— Task requirements —
The answer must be an exact copy of all the data below.

— Source data —
-.-.-
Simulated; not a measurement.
{"formula": "C11H9BrN2O2", "space_group": "P-1", "property": "Bader charges", "method": {"name": "r²SCAN+rVV10, with Bader's analysis of the density", "program": "our DFT code", "known_error": "In our tests on over 100 crystals, our DFT code's and VASP's mean charges of an element differed by 0.01 e in the median, and by about 0.3 e at most, in perchlorates, where our DFT code's match a calculation with all the electrons."}, "notes": ["Sites are numbered by element in the order of the structure's list, and are given only where an element's atoms differ by 0.05 e or more.", "A Bader charge is not an oxidation state: in a salt it's usually smaller, and in an alloy it also counts how the atoms share the space.", "Our own script averages the atoms' charges, and gives any maximum of the density on a bond between two like atoms of a non-metal or metalloid to those atoms.", "The remaining notes are on the crystal's structure and ground state.", "In a crystal of molecules, the gap in r²SCAN+rVV10 was typically 35 to 45% narrower than by G₀W₀ in our tests."], "values": {"mean_charges_e": {"C": 0.32, "H": 0.19, "O": -1.22, "N": -1.33, "Br": -0.11}, "charges_of_unlike_sites_e": {"C1": 1.49, "C2": 0.02, "C3": 0.38, "C4": 0.72, "C5": -0.02, "C6": 0.12, "C7": -0.02, "C8": -0.12, "C9": 0.0, "C10": 0.01, "C11": 0.91, "H1": 0.07, "H2": 0.07, "H3": 0.05, "H4": 0.5, "H5": 0.65, "H6": 0.09, "H7": 0.11, "H8": 0.08, "H9": 0.1}, "mean_basin_volumes_Å3": {"C": 9.5, "H": 5.3, "O": 16.0, "N": 16.3, "Br": 36.5}}, "structure": {"cell": {"a": 4.871, "b": 9.219, "c": 11.614, "alpha": 79.02, "beta": 84.77, "gamma": 86.33}, "sites": [["C", "2i", 0.0055, 0.1888, 0.0976], ["C", "2i", 0.0394, 0.4441, 0.6882], ["C", "2i", 0.0358, 0.3346, 0.8954], ["C", "2i", 0.0538, 0.9692, 0.7059], ["C", "2i", 0.0644, 0.6557, 0.2151], ["C", "2i", 0.1366, 0.9286, 0.8197], ["C", "2i", 0.1876, 0.0821, 0.6139], ["C", "2i", 0.245, 0.5348, 0.7026], ["C", "2i", 0.241, 0.4286, 0.9079], ["C", "2i", 0.3455, 0.5283, 0.8113], ["C", "2i", 0.3458, 0.0066, 0.8523], ["H", "2i", 0.0413, 0.5497, 0.3965], ["H", "2i", 0.0322, 0.1628, 0.575], ["H", "2i", 0.3439, 0.138, 0.6477], ["H", "2i", 0.2337, 0.8278, 0.0345], ["H", "2i", 0.2146, 0.1702, 0.2541], ["H", "2i", 0.226, 0.7268, 0.225], ["H", "2i", 0.3196, 0.4235, 0.9924], ["H", "2i", 0.2807, 0.0279, 0.5429], ["H", "2i", 0.5061, 0.5995, 0.8216], ["O", "2i", 0.1508, 0.0935, 0.327], ["O", "2i", 0.1999, 0.2486, 0.1313], ["N", "2i", 0.0791, 0.7711, 0.0121], ["N", "2i", 0.4855, 0.9259, 0.121], ["Br", "2i", 0.3977, 0.671, 0.5716]], "relaxed_in": "r²SCAN+rVV10", "starting_structure": "a measured one from the Crystallography Open Database"}, "ground_state": {"method": "r²SCAN+rVV10", "program": "our DFT code", "energy_above_hull_meV_per_atom": 278, "magnetic_order": "none"}, "notes_on_the_results": {"notes": ["The remaining notes are on the crystal's structure and ground state.", "Its volume ends 6% smaller than in the measured structure from which it began. The calculation leaves out thermal and zero-point expansion."]}, "run_times": {"this_property": ["Our DFT code, r²SCAN+rVV10 single point with Bader charges (50 atoms, 84 k-points): 45 s on 16 vCPUs (Intel Xeon)."]}}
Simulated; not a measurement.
{"formula": "Tl2TeAt4", "space_group": "I4/mmm", "property": "spin–orbit splittings at the band edges", "method": {"name": "r²SCAN with spin–orbit coupling", "program": "dft", "known_error": "In our tests on 11 semiconductors with no atom heavier than tellurium, r²SCAN's split-off energies were typically 5% under the measured ones (in Carrier and Wei, arXiv:cond-mat/0403409), while its gaps are usually too narrow, and its spin splittings have had only one test against measurement (Sakano et al., arXiv:1205.3005)."}, "notes": ["The bands, and so the gap, were made self-consistent with spin–orbit coupling, with no atom moved.", "The crystal has an inversion, which with time reversal keeps every level twofold, so no band's spins are split.", "Coordinates of k are in the reciprocal axes of the conventional cell.", "The remaining notes are on the crystal's structure and ground state.", "Nearly all the compounds of At from which the hull is built are copies of like elements' compounds, so a missing competing phase is likelier than usual.", "Spin–orbit coupling, left out unless a result names it, is strong in At. In our r²SCAN tests it raised four astatides' formation energies by 0.2 eV per At atom, lowered KAtF₄'s by as much, and narrowed the astatides' gaps by up to 0.9 eV.", "Without spin–orbit coupling, a narrow gap in r²SCAN+rVV10 of a compound of Sb, Te, Hg or Tl can be too wide as well as too narrow.", "With spin–orbit coupling a gap in r²SCAN+rVV10 is usually too narrow, so it needn't be nearer the real one than the gap without."], "values": {"r²SCAN_gap_without_the_coupling_eV": 0.95, "r²SCAN_gap_with_the_coupling_eV": 0.73, "valence_top_at": "zone-boundary point k = (0, 0, 1)", "conduction_bottom_at": "zone-boundary point k = (0, 0, 1)", "valence_spin_splitting_meV": 0, "valence_spin_splitting_coefficient_α_eV_Å": 0, "conduction_spin_splitting_meV": 0, "conduction_spin_splitting_coefficient_α_eV_Å": 0}, "structure": {"cell": {"a": 8.343, "c": 8.717}, "sites": [["Tl", "4d", 0, 0.5, 0.25], ["Te", "2a", 0, 0, 0], ["At", "8h", 0.2602, 0.2602, 0]], "relaxed_in": "r²SCAN+rVV10", "starting_structure": "a guess, made by putting other elements into another crystal's structure, with its cell estimated from like compounds, by learned potentials and a fit to DFT's volumes"}, "ground_state": {"method": "r²SCAN+rVV10", "program": "dft", "energy_above_hull_meV_per_atom": 49, "magnetic_order": "none"}, "notes_on_the_results": {"notes": ["Without the coupling, neither edge is a threefold level that lies clear of the other bands, so no split-off energy is given."]}, "run_times": {"this_property": ["r²SCAN single point, 2 runs (7 atoms): 6 s (3×3×3 k-mesh) and 14 s (5×5×5 k-mesh) on 4 vCPUs (Intel Xeon).", "r²SCAN single point with band energies, 3 runs (7 atoms, 3×3×3 k-mesh): from 11 s (bands at 15 k-points) to 28 s (bands at 39 k-points) on 4 vCPUs (Intel Xeon), summing to 56 s.", "r²SCAN+SOC single point with band energies (7 atoms, 3×3×3 k-mesh, with a search for the band edges over many further k-points): 2.1 min on 16 vCPUs (Intel Xeon).", "Together these used 39 vCPU-minutes."]}}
-.-.-
— Response for this exercise —
Simulated; not a measurement.
{"formula": "C11H9BrN2O2", "space_group": "P-1", "property": "Bader charges", "method": {"name": "r²SCAN+rVV10, with Bader's analysis of the density", "program": "our DFT code", "known_error": "In our tests on over 100 crystals, our DFT code's and VASP's mean charges of an element differed by 0.01 e in the median, and by about 0.3 e at most, in perchlorates, where our DFT code's match a calculation with all the electrons."}, "notes": ["Sites are numbered by element in the order of the structure's list, and are given only where an element's atoms differ by 0.05 e or more.", "A Bader charge is not an oxidation state: in a salt it's usually smaller, and in an alloy it also counts how the atoms share the space.", "Our own script averages the atoms' charges, and gives any maximum of the density on a bond between two like atoms of a non-metal or metalloid to those atoms.", "The remaining notes are on the crystal's structure and ground state.", "In a crystal of molecules, the gap in r²SCAN+rVV10 was typically 35 to 45% narrower than by G₀W₀ in our tests."], "values": {"mean_charges_e": {"C": 0.32, "H": 0.19, "O": -1.22, "N": -1.33, "Br": -0.11}, "charges_of_unlike_sites_e": {"C1": 1.49, "C2": 0.02, "C3": 0.38, "C4": 0.72, "C5": -0.02, "C6": 0.12, "C7": -0.02, "C8": -0.12, "C9": 0.0, "C10": 0.01, "C11": 0.91, "H1": 0.07, "H2": 0.07, "H3": 0.05, "H4": 0.5, "H5": 0.65, "H6": 0.09, "H7": 0.11, "H8": 0.08, "H9": 0.1}, "mean_basin_volumes_Å3": {"C": 9.5, "H": 5.3, "O": 16.0, "N": 16.3, "Br": 36.5}}, "structure": {"cell": {"a": 4.871, "b": 9.219, "c": 11.614, "alpha": 79.02, "beta": 84.77, "gamma": 86.33}, "sites": [["C", "2i", 0.0055, 0.1888, 0.0976], ["C", "2i", 0.0394, 0.4441, 0.6882], ["C", "2i", 0.0358, 0.3346, 0.8954], ["C", "2i", 0.0538, 0.9692, 0.7059], ["C", "2i", 0.0644, 0.6557, 0.2151], ["C", "2i", 0.1366, 0.9286, 0.8197], ["C", "2i", 0.1876, 0.0821, 0.6139], ["C", "2i", 0.245, 0.5348, 0.7026], ["C", "2i", 0.241, 0.4286, 0.9079], ["C", "2i", 0.3455, 0.5283, 0.8113], ["C", "2i", 0.3458, 0.0066, 0.8523], ["H", "2i", 0.0413, 0.5497, 0.3965], ["H", "2i", 0.0322, 0.1628, 0.575], ["H", "2i", 0.3439, 0.138, 0.6477], ["H", "2i", 0.2337, 0.8278, 0.0345], ["H", "2i", 0.2146, 0.1702, 0.2541], ["H", "2i", 0.226, 0.7268, 0.225], ["H", "2i", 0.3196, 0.4235, 0.9924], ["H", "2i", 0.2807, 0.0279, 0.5429], ["H", "2i", 0.5061, 0.5995, 0.8216], ["O", "2i", 0.1508, 0.0935, 0.327], ["O", "2i", 0.1999, 0.2486, 0.1313], ["N", "2i", 0.0791, 0.7711, 0.0121], ["N", "2i", 0.4855, 0.9259, 0.121], ["Br", "2i", 0.3977, 0.671, 0.5716]], "relaxed_in": "r²SCAN+rVV10", "starting_structure": "a measured one from the Crystallography Open Database"}, "ground_state": {"method": "r²SCAN+rVV10", "program": "our DFT code", "energy_above_hull_meV_per_atom": 278, "magnetic_order": "none"}, "notes_on_the_results": {"notes": ["The remaining notes are on the crystal's structure and ground state.", "Its volume ends 6% smaller than in the measured structure from which it began. The calculation leaves out thermal and zero-point expansion."]}, "run_times": {"this_property": ["Our DFT code, r²SCAN+rVV10 single point with Bader charges (50 atoms, 84 k-points): 45 s on 16 vCPUs (Intel Xeon)."]}}
Simulated; not a measurement.
{"formula": "Tl2TeAt4", "space_group": "I4/mmm", "property": "spin–orbit splittings at the band edges", "method": {"name": "r²SCAN with spin–orbit coupling", "program": "dft", "known_error": "In our tests on 11 semiconductors with no atom heavier than tellurium, r²SCAN's split-off energies were typically 5% under the measured ones (in Carrier and Wei, arXiv:cond-mat/0403409), while its gaps are usually too narrow, and its spin splittings have had only one test against measurement (Sakano et al., arXiv:1205.3005)."}, "notes": ["The bands, and so the gap, were made self-consistent with spin–orbit coupling, with no atom moved.", "The crystal has an inversion, which with time reversal keeps every level twofold, so no band's spins are split.", "Coordinates of k are in the reciprocal axes of the conventional cell.", "The remaining notes are on the crystal's structure and ground state.", "Nearly all the compounds of At from which the hull is built are copies of like elements' compounds, so a missing competing phase is likelier than usual.", "Spin–orbit coupling, left out unless a result names it, is strong in At. In our r²SCAN tests it raised four astatides' formation energies by 0.2 eV per At atom, lowered KAtF₄'s by as much, and narrowed the astatides' gaps by up to 0.9 eV.", "Without spin–orbit coupling, a narrow gap in r²SCAN+rVV10 of a compound of Sb, Te, Hg or Tl can be too wide as well as too narrow.", "With spin–orbit coupling a gap in r²SCAN+rVV10 is usually too narrow, so it needn't be nearer the real one than the gap without."], "values": {"r²SCAN_gap_without_the_coupling_eV": 0.95, "r²SCAN_gap_with_the_coupling_eV": 0.73, "valence_top_at": "zone-boundary point k = (0, 0, 1)", "conduction_bottom_at": "zone-boundary point k = (0, 0, 1)", "valence_spin_splitting_meV": 0, "valence_spin_splitting_coefficient_α_eV_Å": 0, "conduction_spin_splitting_meV": 0, "conduction_spin_splitting_coefficient_α_eV_Å": 0}, "structure": {"cell": {"a": 8.343, "c": 8.717}, "sites": [["Tl", "4d", 0, 0.5, 0.25], ["Te", "2a", 0, 0, 0], ["At", "8h", 0.2602, 0.2602, 0]], "relaxed_in": "r²SCAN+rVV10", "starting_structure": "a guess, made by putting other elements into another crystal's structure, with its cell estimated from like compounds, by learned potentials and a fit to DFT's volumes"}, "ground_state": {"method": "r²SCAN+rVV10", "program": "dft", "energy_above_hull_meV_per_atom": 49, "magnetic_order": "none"}, "notes_on_the_results": {"notes": ["Without the coupling, neither edge is a threefold level that lies clear of the other bands, so no split-off energy is given."]}, "run_times": {"this_property": ["r²SCAN single point, 2 runs (7 atoms): 6 s (3×3×3 k-mesh) and 14 s (5×5×5 k-mesh) on 4 vCPUs (Intel Xeon).", "r²SCAN single point with band energies, 3 runs (7 atoms, 3×3×3 k-mesh): from 11 s (bands at 15 k-points) to 28 s (bands at 39 k-points) on 4 vCPUs (Intel Xeon), summing to 56 s.", "r²SCAN+SOC single point with band energies (7 atoms, 3×3×3 k-mesh, with a search for the band edges over many further k-points): 2.1 min on 16 vCPUs (Intel Xeon).", "Together these used 39 vCPU-minutes."]}}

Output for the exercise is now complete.